Additionally, you mentioned that an OOM error is occurring. After setting the hoodie.write.markers.type to DIRECT, are you still experiencing the OOM issue?

Hi @rangareddy - I still see the exit code 137 in the driver log, I only checked a few of the executor logs and pasted the exception in my previous comment. This is a single writer creating the base table.

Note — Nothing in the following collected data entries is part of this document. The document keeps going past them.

Computed values

the tetragonal Ca5Ag (110) surface (P4/mmm, no. 123) (10.7 Å film) was studied in HISS+SOC, where its calculated band gap equals 0.00 eV.
the rhombohedral Zr4CuC2N (11-20) surface (R-3m, no. 166) (8.2 Å film) was studied in HSE, where its calculated band gap equals 0.00 eV.
Within HSE, trigonal Hf2N2Se (P-3m1, no. 164) is found to have a calculated band gap of 1.45 eV.
Within r²SCAN, the rhombohedral InSnBr3 (11-20) surface (R-3, no. 148) (7.8 Å film) is found to have a calculated band gap of 2.19 eV.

DFT results

When Ga2AlAs2Sb (I-4m2) is calculated with GGA-PBE, the lowest ω_opt(Γ) (< 0 if imaginary) is 57.96 1/cm.
When Bi4Sn (I4/mmm, no. 139) is calculated with PBE+D3, the lowest ω_opt(Γ) (< 0 if imaginary) is 27.01 1/cm.
We ran PET-OMat-S (machine-learned potential) on ThPd4Al8 (I4/mmm) and found that its lowest ω_opt(Γ) (< 0 if imaginary) is 43.29 1/cm.
We ran RPBE on CuPt-ordered InGaP2 (R3m) and found that its lowest ω_opt(Γ) (< 0 if imaginary) is 65.86 1/cm.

First-principles data

Task: estimate the PBEsol result for potassium phosphide (#194) (remark: doubtful).
Answer: basal-plane linear expansion coefficient α_⊥ at room temperature 36.89 ×10⁻⁶ K⁻¹

Task: estimate the PBEsol result for hcp lithium (remark: doubtful: the k-mesh, or the interpolation on it, may be too coarse).
Answer: basal-plane linear expansion coefficient α_⊥ at room temperature 28.37 ×10⁻⁶ K⁻¹ and c-axis coefficient of thermal expansion (CTE) at room temperature 49.43 ×10⁻⁶ K⁻¹
Measurements on Li (Im-3m) find a linear thermal expansion coefficient of 46.37 10⁻⁶/K (298 K). Measurements on Li (bcc, Im-3m) find a linear thermal expansion coefficient of 45 10⁻⁶/K (295 K).

Q: What does PBEsol give for barium beryllium nitride (BaBe2N2) (#140) (remark: doubtful: two programs disagree under PBEsol)?
A: The basal-plane linear expansion coefficient α_⊥ at room temperature is -0.794 ×10⁻⁶ K⁻¹.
Formula, Space group, Case, Method, Remark, Result
NaCaCoH6, F-43m, "neutral Ca vacancy, 36-atom cell", r²SCAN+rVV10, -, calculated widest gap near the Fermi level 1.781 eV; calculated gap between filled and empty levels 0.000 eV
RuRh2Co, R-3m, "(11-20) surface, 4.0 Å film", r2SCAN, doubtful, work function 4.43 eV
Simulation summary

Mo2C–Ga2AsSb(001) interface by r2SCAN with HSE06 band edges (remark: this method failed a lab check: a barrier's change between two contacts on one III–V crystal; this method failed a lab check: a barrier's change between two nitrides or other such compounds on Si or Ge) -> n-type Schottky barrier height 0.18 eV, p-type Schottky barrier height 0.24 eV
Calculated properties

We ran DFT-r2SCAN on LiCaAs (lithium calcium arsenide) [Pnma] (remark: without LO-TO splitting) and found that its highest optical phonon frequency at Γ is 387 cm⁻¹. When Cd₄OS₃ [Pmn2₁] (at 300 K) is calculated with DFT-r2SCAN, the upper cut-off frequency enclosing 50% of the integrated spectral thermal conductivity κ(ω) is 34 cm⁻¹ and the upper cut-off frequency enclosing 90% of the integrated spectral thermal conductivity κ(ω) is 89 cm⁻¹. We ran r2SCAN+U and HSE06 on Cu₈Fe₂O₅(PO₄)₄ [C2] (remark: signs depend on the cell's orientation) and found that its piezoelectric polarisation per unit strain, e34 is -0.06 C m⁻² and its piezoelectric polarisation per unit strain, e36 is 0.02 C m⁻². We ran DFT-r2SCAN on GaAlP₂ (gallium aluminum phosphide) [R3m] and found that its largest longitudinal piezoelectric stress constant is 0.08 C m⁻², its largest longitudinal piezoelectric charge coefficient is 0.6 pC/N, its maximum shear piezoelectric coefficient d is 1.0 pC/N, its magnitude of the hydrostatic piezoelectric coefficient dh is 0.0 pC/N, its largest longitudinal piezoelectric voltage constant is 6.4 mV m/N and its max. coupling kt² is 0.0 %. When RbScCr2O8 [C2/m] is calculated with DFT-r2SCAN, the closest Cr–O contact distance is 1.60 Å, the closest Sc–O contact distance is 2.08 Å and the closest Rb–O contact distance is 2.95 Å. When positive charge carriers (holes) in BeAl₂SiN₄ [I4̄2m] is calculated with HSE06+SOC, the S at carrier concentration 1e+18 cm⁻³ and T = 900 K is 859 μV K⁻¹, the S at carrier concentration 1e+19 cm⁻³ and T = 900 K is 660 μV K⁻¹, the S at carrier concentration 1e+20 cm⁻³ and T = 900 K is 462 μV K⁻¹ and the S at carrier concentration 1e+21 cm⁻³ and T = 900 K is 266 μV K⁻¹. We ran r2SCAN+SOC on conduction electrons in Sr₂MgH₆ (strontium magnesium hydride) [P3̄m1] and found that its S at carrier concentration 1e+18 cm⁻³ and T = 600 K is -642 μV K⁻¹, its S at carrier concentration 1e+19 cm⁻³ and T = 600 K is -444 μV K⁻¹, its S at carrier concentration 1e+20 cm⁻³ and T = 600 K is -252 μV K⁻¹ and its S at carrier concentration 1e+21 cm⁻³ and T = 600 K is -91 μV K⁻¹. We ran DFT-r2SCAN on HfGeO₄ [I4₁/a] and found that its orientationally averaged static dielectric constant ε(0) is 16.0, its mean polar optical phonon energy is 72 meV and its mean phonon energy is 51 meV.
First-principles data

formula & symmetry & method & result \\
\hline
NF3·HF & Cm & r2SCANh & net magnetic moment 0.00 μB per atom \\
YPtAsO6 & P312 & DFT (r2SCAN) & computed band gap 2.87 eV \\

{"compound": "ReSiTi", "space_group": "P-62m", "method": "DFT (r2SCAN)", "theoretical density [g/cc]": 10.18, "ΔE vs. competing phases [meV atom⁻¹]": -221, "atomisation energy per atom [eV/atom]": 6.37, "total density of states (TDOS) at EF [per eV per atom]": 0.21}
{"compound": "Cu2HgSSiTe3", "space_group": "Cm", "method": "r2SCAN+rVV10", "theoretical density [g/cc]": 6.33, "ΔE vs. competing phases [meV atom⁻¹]": 46, "atomisation energy per atom [eV/atom]": 3.23}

I also tried creating the base table with less than 1% of my data ( something around 100 GB ) and the job just gets stuck here ( see attached screenshot ). I can see that the data files are there in S3 but the commit file isn't there yet. I'm also not sure what hoodie is doing in the stage. ss.pdf

@dataproblems I noticed that only 400 tasks are getting created. This may be the main problem as tasks are taking more than 18 mins already. Can you find out the reason for this. Can you find out why its only created 400 tasks?

Whats the nature of your input data? somehow looks like your input dataframe only creating 400 partition. Can you try repartition before saving to see if it works

@ad1happy2go - That's likely because I'm setting the bulk insert shuffle parallelism to 400, I've tried with other values but all result in similar outcomes. Can you elaborate on the nature of the data question? Here's another screenshot where the partition / parallelism could was higher.

Spark UI with higher parallelism count

@dataproblems Can you remove this config and try, After Hudi 0.14.x we auto calculate the number of parallelism required.

On above screenshot can you expand Failure reason and send stacktrace?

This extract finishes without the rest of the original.